On November 2, the Department of Housing and Urban Development (HUD) issued guidance to clarify that public housing authorities may not use arrest records as a basis to deny admission to housing and to stress that criminal records screening criteria must comply with civil rights laws. The following can be attributed to Marie Claire Tran-Leung, Staff Attorney, Sargent Shriver National Center on Poverty Law:
New HUD public housing guidance, announced by President Obama today, marks an important step toward eliminating barriers to housing for people who have had contact with the criminal justice system. One in three Americans has a criminal or arrest record. For too long, overly restrictive admission policies imposed by housing providers have prevented thousands of individuals with records from securing safe and affordable housing.
The Shriver Center documented the extent of this problem in federally subsidized housing earlier this year in its report, “When Discretion Means Denial: A National Perspective on Criminal Records Barriers to Federal Subsidized Housing” (available at http://povertylaw.org/wdmd), which the HUD guidance encourages federally subsidized housing providers to read. Based on a survey of over 300 admissions policies of public housing authorities and project-based Section 8 properties across the country, we found wide use of arrest records as a basis for denial of admission, long lookback periods, vague categories of criminal activity, and failure to consider mitigating circumstances as a means of overcoming denials. We also found that many policies ran afoul of civil rights laws, notably the Fair Housing Act.
These policies not only cause hardship and homelessness, but they also have a disparate impact on racial minorities, who are disproportionately involved in the criminal justice system.

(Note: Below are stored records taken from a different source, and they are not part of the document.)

## orthorhombic CrBe<sub>5</sub> (#65), (131) facet
an ML model of the study of adsorption in HSE06 (starting from r²SCAN+rVV10's structures) results
hydrogen adsorption energy calculated with the HSE06 hybrid functional: -0.90 eV

## non-crystalline Ge–Si–Te–Se (28 at.% Ge, 25 at.% Si, 8 at.% Te and 39 at.% Se)
ML-r²SCAN+D3 results
remark: a learned potential made the glass
predicted bandgap energy with band tails omitted: 1.48 eV

## monoclinic RhSm<sub>2</sub>Ge<sub>2</sub> (#12)
ML-DFT-r2SCAN results
intrinsic resistivity at 300 K: 84 μΩ-cm

## Sb(0001)–LaPO<sub>4</sub>(010) interface
ML-r²SCAN+rVV10 with HSE06 band edges results
electron barrier height: 3.91 eV

## monoclinic Ta<sub>2</sub>Ca<sub>2</sub>O<sub>7</sub> (#12), N<sub>O</sub>
ML-DFT-HSE06 results
remark: further charges may be stable
(0/-1) level relative to the valence band maximum: 2.33 eV

## hexagonal V (#191), isolated Ge solute atom
ML-DFT-r2SCAN results
solution enthalpy referenced to the pure solute element: -1.38 eV

## ScNi<sub>2</sub>Ga contact on GaAs(001)
ML-r²SCAN with HSE06 band edges results
remark: this method failed a lab check
electron barrier height: 0.32 eV

## InSe (Pnnm), Se migration by the interstitial mechanism, path: the easiest
ML-HSE06 on a learned potential's paths results
activation barrier for hopping: 0.73 eV

## AlGaP (Al content 31.25%)–InAsP (P content 87.5%) heterointerface, (001) orientation, at the in-plane lattice constant of AlP<sub>0.3125</sub>Sb<sub>0.6875</sub>
ML-HSE06 + SOC results
remark: this method failed a lab check
conduction band offset (InAs<sub>0.125</sub>P<sub>0.875</sub> relative to Al<sub>0.3125</sub>Ga<sub>0.6875</sub>P): -0.07 eV

## cubic PdTa<sub>3</sub> (#223), (221) facet
ML-DFT-r2SCAN results
E<sub>vac</sub> − E<sub>F</sub>: 3.98 eV

## a-B<sub>0.6</sub>Sm<sub>0.4</sub>O<sub>1.5</sub>/4H-SiC interface
ML-r²SCAN with hybrid band edges results
remark: a learned potential made the glass; this method failed a lab check; 4f levels left out
conduction band offset (B<sub>0.6</sub>Sm<sub>0.4</sub>O<sub>1.5</sub> relative to 4H-SiC): 1.60 eV

## MnRu/a-Al<sub>2</sub>O<sub>3</sub>
ML-DFT-r2SCAN results
remark: a learned potential made the glass; this method failed a lab check
EWF: 4.43 eV

## tetragonal Hg<sub>2</sub>Cu<sub>2</sub>O<sub>5</sub> (#84)
ML-r²SCAN+rVV10 results
incompressibility: 109 GPa

## non-crystalline Si-Ta-Al-Mg-O-N (cation ratio Si:Ta:Al:Mg = 79:10:7:4, N/(N+O) = 0.28)
ML-r²SCAN+rVV10 results
remark: a learned potential made the glass
formation energy per atom (E<sub>form</sub>): -2.38 eV atom⁻¹

## bcc Li(110)/hexagonal ZnO(11-20)
ML-r²SCAN+rVV10 results
remark: this method failed a lab check
work of separation: 2.16 J m-2

## crystalline Cr<sub>3</sub>Nb/a-HfO<sub>2</sub>
ML-DFT-r2SCAN results
remark: a learned potential made the glass; this method failed a lab check
EWF: 3.86 eV

## non-crystalline Zn<sub>0.69</sub>Si<sub>0.17</sub>Ga<sub>0.14</sub>O<sub>x</sub>
ML-DFT-r2SCAN results
remark: a learned potential made the glass
low-frequency dielectric constant: 10.6

## monoclinic AlScY<sub>2</sub>O<sub>6</sub> (#12)
ML-DFT-r2SCAN results
direction-averaged coefficient of linear thermal expansion (CLTE) at 300 K: 7.7 10⁻⁶/K

## amorphous Ni65Si24B11
ML-DFT-r2SCAN results
remark: a learned potential made the glass
formation energy per atom (E<sub>form</sub>): -0.33 eV atom⁻¹

## tetragonal Si<sub>3</sub>Ge(210) [diamond structure (310)]/orthorhombic Y<sub>3</sub>TaO<sub>7</sub>(100), coincidence cell 3
ML-r²SCAN+rVV10 with HSE06 band edges results
valence band offset (Si<sub>3</sub>Ge relative to Y<sub>3</sub>TaO<sub>7</sub>): 3.47 eV

## rhombohedral NpBi<sub>3</sub>Na<sub>3</sub>S<sub>8</sub> (#166)
ML-r²SCAN+rVV10 results
E<sub>form</sub>: -1.07 eV atom⁻¹

## Mo(110)–ZnF<sub>2</sub>(110) interface
ML-r²SCAN+rVV10 with HSE06 band edges results
electron barrier height: 1.56 eV

## amorphous Sb22As11Se67
ML-r²SCAN with HSE06's shift results
remark: a learned potential made the glass; this method failed a lab check
predicted band gap energy by the Tauc method: 1.31 eV

## amorphous As21Si16Te63
ML-r²SCAN+D3 results
remark: a learned potential made the glass
predicted bandgap energy with band tails omitted: 1.14 eV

Today’s guidance makes it clear that landlords may not use blanket bans to refuse housing to individuals with arrest records. It also reaffirms the duty of housing providers to apply the discretion they have in crafting and administering criminal records policies in compliance with civil rights laws. The guidance, which applies to federally funded public housing, lauds as a best practice an individualized assessment of each applicant’s criminal record, including consideration of the seriousness of the crime, the length of time since the offense was committed, and any evidence of rehabilitation. We applaud HUD and President Obama for taking this action to ensure that millions of Americans are not unnecessarily denied safe and affordable housing.
For more information, contact:
Marie Claire Tran-Leung, Staff Attorney
Sargent Shriver National Center on Poverty Law
50 E. Washington, Suite 500
Chicago, IL 60602
(312) 263-3830 ext. 293
The Sargent Shriver National Center on Poverty Law provides national leadership in advancing laws and policies that secure justice to improve the lives and opportunities of people living in poverty. We specialize in practical solutions. We advocate for and serve clients directly, while also building the capacity of the nation’s legal aid providers to advance justice and opportunity for their clients. www.povertylaw.org.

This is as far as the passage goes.